WORK ORDER 1:
Check each statement against the Lambert W thread and answer yes or no, quoting the words that decide it.
(a) The solution given in the question was obtained in Wolfram Alpha.
(b) The function $ue^u$ has its negative minimum at $u=0$.
(c) $W_{-1}$ is the inverse of a monotonically falling segment.
WORK ORDER 2:
Using the Lambert W thread, please give short answers to the following, marked the same way.
(a) Which inequality is being solved in the question?
(b) How many solutions does the equation $v=ue^u$ have for $-e^{-1}<v<0$?
(c) Between which two values is $W_0$ said to be monotonically increasing?

TEXT UNDER STUDY:
#####

On branches of Lambert W function

Question

When I solve the inequality

$$e^{\sqrt x} \geq 2x $$

in Wolfram Alpha, I get the solution

$$0\leq x \leq 4 W(-\frac{1}{2\sqrt 2})^2 $$

and

$$x\geq 4 W_{-1}(-\frac{1}{2\sqrt 2})^2 .$$

My questions:

-How did get this results?

-Why there exist two solutions of this inequality? What is the difference between $W(x)$, $W_{0}(x)$ and $W_{-1}(x)$? (This question more important then the other.)

Answer 1

Obviously, $x\ge 0$ for the square root. Take the square root on both sides, $$ e^{\sqrt x/2}\ge 2\sqrt2(\sqrt x/2)\iff -\frac1{2\sqrt2}\le(-\sqrt x/2)e^{-\sqrt x/2} $$ Now the function $ue^u$ has

• a negative minimum at $u=-1$ with value$-e^{-1}$,
• value $ue^u=0$ at $u=0$ and
• $\lim_{u\to\-\infty}ue^u=0$.

Thus for $-e^{-1}<v<0$ the equation $v=ue^u$ has two solutions $W_{-1}(v)<-1$ and $-1<W_0(v)<0$, which are on the two branches of the Lambert-W function.

• $W_{-1}$ is the inverse of the monotonically falling segment and thus also monotonically falling from $-1$ to $-\infty$,
• for the same reasoning $W_0$ is monotonically increasing from $-1$ to $0$.

As $2\sqrt2>e$, if barely, you get these two interval end points on the branches and all $x$ to the left and right as solution of the inequality, $$ -\sqrt x/2\ge W_0\left(-\frac1{2\sqrt2}\right)\text{ and }W_{-1}\left(-\frac1{2\sqrt2}\right)\ge -\sqrt x/2 $$

#####

RECORDED DATA:
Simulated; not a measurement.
{"series": "Adsorption of OHx on β-Si₃N₄(0001) with 6.0 Cl and 6.0 NH per nm²", "what_changes": "the number of H", "about": "These values are gathered from the members' own records, and the series may have further members that aren't given here. A pair of members is compared in the methods that have both. The methods disagree on it if two put it in opposite orders, each by more than any stated margin, and it's otherwise too close to tell if one is within that margin. Signs are counted likewise. A percentage is null where the mean size is within the margin. Agreement between methods doesn't show that they're right.", "quantities": [{"quantity": "adsorption energy, in eV", "methods_and_checks": ["Plane-wave PAW DFT, with one adsorbate in a periodic slab's cell. A learned potential proposed the poses, r²SCAN+rVV10 relaxed the best, and the other functionals took its lowest structure, which they relaxed again on metals and left as it was elsewhere, so another form may be lower in them. Each value is for the lowest structure found in which the adsorbate stays whole, counted from the clean slab and the free adsorbate, and is negative for binding. A member that reacted in every start has no such value, and is missing. Reactions weren't searched for and no barrier was calculated, so a member with no remark on a lower product may be only metastable too. Members can also differ in their cell, as each one's coverage shows, and unlike surfaces in their slab's thickness and in how fully they're ended."], "members": [{"member": "O", "note": "0.7 per nm²; O bonded to the surface's Si at 1.64 Å, with 1 Si–N bond of the slab opened, reaching below the outermost atoms; the search also met a lower product of a reaction, at -2.74 eV in r²SCAN+rVV10; its class is unchecked against measurements", "r²SCAN+rVV10": -2.22, "rev-vdW-DF2": -2.56, "RPBE-D3": -2.12, "HSE06-D3": -2.07, "ωB97M-V": -2.17}, {"member": "H2O", "note": "0.7 per nm²; no bond to the surface; the search also met a lower product of a reaction, at -0.53 eV in r²SCAN+rVV10; its class is unchecked against measurements", "r²SCAN+rVV10": -0.18, "rev-vdW-DF2": -0.13, "RPBE-D3": -0.15, "HSE06-D3": -0.15, "ωB97M-V": -0.16}], "agreement": {"margin": 0.05, "all methods": {"on_each_member's_sign": {"agree": 2, "disagree": 0}, "on_each_pair's_order": {"agree": 1, "disagree": 0}}, "rev-vdW-DF2 against r²SCAN+rVV10": {"on_each_member's_sign": {"agree": 2, "disagree": 0}, "on_each_pair's_order": {"agree": 1, "disagree": 0}, "mean_difference": -0.145, "mean_absolute_difference_as_percent_of_the_mean_size": 16.2, "mean_absolute_difference_in_changes_between_members_as_percent_of_their_mean_size": 19.1}, "RPBE-D3 against r²SCAN+rVV10": {"on_each_member's_sign": {"agree": 2, "disagree": 0}, "on_each_pair's_order": {"agree": 1, "disagree": 0}, "mean_difference": 0.065, "mean_absolute_difference_as_percent_of_the_mean_size": 5.4, "mean_absolute_difference_in_changes_between_members_as_percent_of_their_mean_size": 3.4}, "HSE06-D3 against r²SCAN+rVV10": {"on_each_member's_sign": {"agree": 2, "disagree": 0}, "on_each_pair's_order": {"agree": 1, "disagree": 0}, "mean_difference": 0.09, "mean_absolute_difference_as_percent_of_the_mean_size": 7.5, "mean_absolute_difference_in_changes_between_members_as_percent_of_their_mean_size": 5.9}, "ωB97M-V against r²SCAN+rVV10": {"on_each_member's_sign": {"agree": 2, "disagree": 0}, "on_each_pair's_order": {"agree": 1, "disagree": 0}, "mean_difference": 0.035, "mean_absolute_difference_as_percent_of_the_mean_size": 2.9, "mean_absolute_difference_in_changes_between_members_as_percent_of_their_mean_size": 1.5}}}]}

{"film": "amorphous In–Ga–Zn oxide (In:Ga:Zn = 2:2:1)", "defect": "a proton", "series": "Protons in whole cells of amorphous In–Ga–Zn oxides, from film to film", "method": "Plane-wave PAW DFT in our DFT code, at the one k-point (¼, ¼, ¼) and at the film's own fixed lattice. r²SCAN found the structures, with the middle of a smooth cutoff at 330 eV in the searches and then at 540 eV. HSE06, DD-PBE0 and HISS are single points at those structures, at 510 eV. DD-PBE0 has 1/ε∞ = 0.278 of exact exchange, by the film's calculated ε∞, and HISS is a double range-separated hybrid. An even number of electrons was relaxed without spin, and then tested for a lower magnetic state in r²SCAN, but not in the hybrids. \"HSE06, relaxed\" has each structure converged again in HSE06. The search alone was at the k-point (½, ½, ½). A site is named by the metals about its O in the perfect film. The proton was relaxed from three starts on every O, and from more on the lower ones, with no anneal of the film. The hydride was relaxed in holes throughout the cell, and again about the lowest. A minimum or a hop wasn't kept if its atoms that move over 0.5 Å are 20 or more, and form a chain across the cell, and so join their own images. A glass can relax for good when it's disturbed. So at low or limiting minima the defect was undone and the film relaxed, and any gain of over 0.05 eV was added back there, and at each minimum that is nearer to that film than to the first. That test can miss a gain, so a low site may still owe some of its depth to one. It can also find a gain that a form hadn't taken, which puts that form too high. At −1, H was also searched throughout the cell as a hydroxyl beside two electrons that metals trap, mostly by drawing two metals together as the O between them made way. That search was at (¼, ¼, ¼), and passed over any form whose undoing left the glass itself lower. Each such form has its own correction for images. It had no hops, so how fast it arises is unknown. Hops between those minima were then tried in rounds, the likeliest to carry the flow first, by nudged elastic bands or from guessed saddles, and each saddle was converged and relaxed down both sides. It gets the lesser of their gains, and lies no lower than either. A converged elastic band also joins its own ends, at its top, and a low one that failed to was run longer, with twice the images. The long-range barrier is the top of the lowest way that was found from a site to its own periodic image, over the cell's lowest site, without the zero-point energy. The diffusivity D is that of one defect in equilibrium on the whole periodic network, as the mean of three axes. The search aims at the lowest way in any direction, so D is often that of one channel, which repeats from cell to cell. Rates are from harmonic transition-state theory with quantum modes, times Skodje and Truhlar's tunnelling factor for a parabolic barrier. A prefactor is the rate over exp(−barrier/kT), so it includes the zero-point energy, which the barrier leaves out. Every method's rate has r²SCAN's prefactor, in which any other mode within 15 cm⁻¹ of zero counts as 15. The modes are the whole cell's, at the search's settings. A site's share of the time includes its vibrations' free energy, and a rate from the lowest site counts only for that site's share. Only the sites and saddles that matter most were converged at 540 eV, and have their own hybrids and modes. The rest keep the search's energies, moved as those moved on average, though a hybrid can reorder them by a few tenths of an eV. A missed hop would make D too low, and a missed deeper site too high. A real film also has rarer and deeper sites than one cell, and other defects that trap, so fewer defects should move more slowly there. A formation energy has the Fermi level at the same method's conduction edge, with the atoms at rest, counts O from ½O₂ and H from ½H₂, and has Kumagai and Oba's correction for a charge's images, as the mean over the cell's converged structures at that charge. The level is the Fermi level at which the lowest forms that were found at the two charges tie, wherever they lie in the cell. It's counted from that edge, so one in the gap is 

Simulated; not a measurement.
{"formula": "YbAl3", "space_group": "Pm-3m", "property": "plasma frequency and Fermi velocity", "method": {"name": "r²SCAN", "program": "The DFT code and BoltzTraP2 26.3.1", "known_error": "In our tests on 28 metals, its plasma frequencies missed the measured ones by 13% in the median and were mostly too high, most of all in the magnets Fe and FeSn, at 1.7 and 2.6 times the measured."}, "notes": ["BoltzTraP2 interpolated the bands from 110 irreducible k-points. The sums over the Fermi surface are at 300 K, without spin–orbit coupling. The plasma frequency is Drude's, unscreened. All electrons are taken to have one mean free path λ, which isn't calculated. Correlations that make electrons heavier are left out.", "The remaining notes are on the crystal's structure and ground state.", "r²SCAN binds trivalent Yb too weakly, by about 0.6 eV for each Yb atom beyond its usual error, and divalent YbCl₂ by 0.4, in our tests against measurement. It also puts Yb's filled 4f levels too high, which narrows the gap of a compound of divalent Yb or closes it."], "caution": "The crystal's structure or ground state is in some doubt; see the notes after the results.", "values": {"plasma_frequency_eV": 4.27, "rms_fermi_velocity_1e5_m_per_s": 5.32, "resistivity_times_mean_free_path_1e-16_ohm_m2": 14.9}, "structure": {"cell": {"a": 4.198}, "sites": [["Yb", "1a", 0, 0, 0], ["Al", "3c", 0, 0.5, 0.5]], "relaxed_in": "r²SCAN", "starting_structure": "a calculated one from the Materials Project"}, "ground_state": {"method": "r²SCAN", "program": "dft", "energy_above_hull_meV_per_atom": 0, "magnetic_order": "none"}, "notes_on_the_results": {"notes": ["On their own k-mesh, these sums have 0.46 states per eV and atom at the Fermi level.", "The remaining notes are on the crystal's structure and ground state.", "Learned potentials relaxed some other structures of this formula and put them higher, and DFT didn't calculate them, so one may still be lower.", "Spin–orbit coupling takes the ground state's density of states at the Fermi level from 0.46 to 0.72 per eV per atom. So large a change may come from a sharp peak, and is then unreliable."]}, "run_times": {"this_property": ["r²SCAN single point with band energies, 3 runs (4 atoms, 686 k-points): from 5 s (bands at 56 k-points) to 10 s (bands at 320 k-points) on 4 vCPUs (AMD EPYC), summing to 20 s.", "BoltzTraP2, band interpolation and Boltzmann transport, 2 runs (4 atoms, 9 bands): 19 s (110 irreducible k-points) and 24 s (56 irreducible k-points) on 4 vCPUs (Intel Xeon).", "Together these used 4.2 vCPU-minutes."]}}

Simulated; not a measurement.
{"formula": "Y2Zn17", "space_group": "R-3m", "property": "plasma frequency and Fermi velocity", "method": {"name": "r²SCAN", "program": "The DFT code and BoltzTraP2 26.3.1", "known_error": "In our tests on 28 metals, its plasma frequencies missed the measured ones by 13% in the median and were mostly too high, most of all in the magnets Fe and FeSn, at 1.7 and 2.6 times the measured."}, "notes": ["BoltzTraP2 interpolated the bands from 552 irreducible k-points. The sums over the Fermi surface are at 300 K, without spin–orbit coupling. The plasma frequency is Drude's, unscreened. All electrons are taken to have one mean free path λ, which isn't calculated. Correlations that make electrons heavier are left out."], "values": {"plasma_frequency_eV": 4.3, "rms_fermi_velocity_1e5_m_per_s": 7.37, "resistivity_times_mean_free_path_1e-16_ohm_m2": 20.4, "lowest_plasma_frequency_eV": 4.26, "highest_plasma_frequency_eV": 4.4, "resistivity_times_mean_free_path_along_best_axis_1e-16_ohm_m2": 20.1, "resistivity_times_mean_free_path_along_worst_axis_1e-16_ohm_m2": 20.6}, "structure": {"cell": {"a": 8.854, "c": 12.968}, "sites": [["Y", "6c", 0, 0, 0.3355], ["Zn", "6c", 0, 0, 0.0992], ["Zn", "9d", 0.5, 0, 0.5], ["Zn", "18f", 0.2955, 0, 0], ["Zn", "18h", 0.1626, 0.8374, 0.4866]], "relaxed_in": "r²SCAN", "starting_structure": "a measured one from the Crystallography Open Database"}, "ground_state": {"method": "r²SCAN", "program": "dft", "energy_above_hull_meV_per_atom": 0, "magnetic_order": "none"}, "notes_on_the_results": {"notes": ["The plasma frequency is 4.26 eV in the ab plane and 4.40 along c, with a root mean square of 4.30.", "The resistivity times λ is 20.6 × 10⁻¹⁶ Ω m² in the ab plane and 20.1 along c, with a harmonic mean of 20.4."]}, "run_times": {"this_property": ["r²SCAN single point with band energies, 7 runs (19 atoms, 175 k-points): from 10 s (bands at 44 k-points) to 62 s (bands at 552 k-points) on 16 vCPUs (AMD EPYC), summing to 4.1 min.", "BoltzTraP2, band interpolation and Boltzmann transport, 4 runs (19 atoms, 6 bands): from 6 s (44 irreducible k-points) to 7 s (552 irreducible k-points) on 4 vCPUs (AMD EPYC), summing to 25 s.", "Together these used 68 vCPU-minutes."]}}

#####

TASK RESULT 1:
(a) Yes: "in Wolfram Alpha, I get the solution"
(b) No: "a negative minimum at $u=-1$"
(c) Yes: "$W_{-1}$ is the inverse of the monotonically falling segment"

TASK RESULT 2:
(a) $e^{\sqrt x} \geq 2x$
(b) Two
(c) From $-1$ to $0$